Research and Development

In Part 1 we presented in detail the infrastructure we have developed for the Active Recommendation Project (ARP), which we deem essential for ng research and development for the Distributed Information Systems available to the Library Without Walls Project at the Los Alamos National Laboratory. Clearly, the infrastructure of part 1 can and should be used for other research and development projects other than ARP. Below we identify the research and development program for ARP, while suggesting other possible projects.

1. First Year

The bulk of the first year has been dedicated to establishing the XML and Relational Repositories described in part 1. We are now in a position to use and profit from such an infrastructure.

1.1 Spreading Activation on Subsets of the Relational Information

We have calculated the semantic (section I.2.1) and structural (section I.2.2) proximity measures for the most frequent keywords and most cited documents. Given these sub-matrices of the overall relational repository, we developed a spreading activation utility to recommend frequent keywords and most cited documents to users. As we compute more proximity information, we will increase the size of the spreading activation matrices.

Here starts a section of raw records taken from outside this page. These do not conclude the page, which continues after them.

First-principles data

Calculations on KBaAsO4 (Pnma) with HSE06 hybrid DFT yield a calculated least direct gap of 6.03 eV and a calculated band gap with spin-orbit coupling of 6.03 eV.

Calculations on monoclinic Ag₂Cd₂Se₅Sn (C2/m, no. 12) with r2SCAN+rVV10 yield a density of 7.13 g/cm³, an energy above competing phases of 42 meV/atom, a cohesive energy of 3.02 eV/atom and a states at Fermi level of 0.25 per eV per atom.

With r2SCAN meta-GGA, we obtain for Zr3Pd12Zn (P4/mmm) a volume of 15.7 Å³/atom.

Calculations on a (111)-oriented monoclinic CaH₅Sc surface (C2/c, no. 15) with G₀W₀@r2SCAN, with the vacuum from r2SCAN yield an electron affinity by G0W0 of 3.12 eV and an ionisation energy by G0W0 at the most stable face of 6.09 eV.

Calculations on orthorhombic Ba₂CdSe₃ (Pnma, no. 62) with HSE06 hybrid DFT yield a calculated least direct gap of 2.58 eV.

Calculations on a neutral missing N atom in trigonal CHf₄NSn₂ (P3̄m1, no. 164) with r2SCAN meta-GGA yield a change of the net moment by a vacancy of 0.00 μB.

With r2SCAN meta-GGA, we obtain for cubic Cu₃MnTe₄ (P4̄3m, no. 215) a volume of 24.9 Å³/atom.

Calculations on a (0001)-oriented rhombohedral magnesium thioaluminate surface (R3̄m, no. 166) with r2SCAN+rVV10 yield an ionization energy of 5.60 eV.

Simulation summary

Zr2Ti2PbGa (I4mm); vdW-DF-C09; density of states N(E) averaged over approximately EF ± 0.2 eV 1.151 states/eV per atom; spin polarisation near the Fermi level -4.27 %; maximum local spin moment 0.516 Bohr magnetons
Nb2S (P4/nmm), +3% [110] uniaxial strain; DFT (LDA); density of states N(E) averaged over approximately EF ± 0.2 eV 0.661 states/eV per atom; total energy per atom referenced to zero strain 11.23 meV atom⁻¹; stress along the uniaxial loading direction (positive for tension) 7.300 GPa
Zr2Co (I4/mmm); hybrid DFT (HSE06); density of states N(E) averaged over approximately EF ± 0.2 eV 0.522 states/eV per atom; spin polarisation near the Fermi level -13.63 %; GH 64.40 GPa; E_VRH 161.8 GPa; C11 204.2 GPa; C12 59.30 GPa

Spreading activation (SA) is an algorithm for searching information in associative networks such as those represented by the proximity matrices. Once a network with relational information is available, the SA algorithm basically pursues a distributed shortest path search. Distributed because it can start from several nodes of the network simultaneously, and makes use of local relational information.

For instance, given the network given by the keyword semantic proximity matrix, that is, a network of keywords related by proximity values, SA can be used to discover keywords that are highly related to several initially selected keywords. These selected keywords in the network get an initial activation value which follows the links to associated keywords. The activation reaching a keyword is the sum of the weighted activations coming through all its input links. From an activated word, activation diffuses further to the words linked to it, and so on. This way, SA finds keywords related to all the keywords that are initially activated. For a definition of spreading activation in information retrieval see [Salton and Buckely, 1998]. The leading advantage of this technique is that it allows the retrieval of information not by textual keyword matching (as most search engines do), but rather by using relational information such as those developed in our relational repository. Clearly, the usefulness of SA highly depends on the quality of the underlying networks used. Therefore, we expect the current ARP spreading activation utilities to improve as more proximity information is computed, and even more, when adaptive user-feedback is enabled from TalkMine and other adaptive techniques (see below).

The ARP spreading activation utilities can be accessed on the web at http://www.c3.lanl.gov/~rocha/lww/SA.html. In addition to the proximity networks of the relational repository, SA has also been applied to a network of ISSN Journal Titles organized according to an adaptive algorithm using archives of user interaction. This algorithm developed by Bollen and Heylighen [1996] was initially developed to organize hypertext networks according to user choices and it is based on a simple Hebbian rule, as well as on symmetry and transitive constraints. This algorithm increases the proximity of elements in the network which tend to be associated by users, and tends to decrease the proximity of those not associated. It is an algorithm similar to the adaptive components of TalkMine and will be used for further research and development in ARP.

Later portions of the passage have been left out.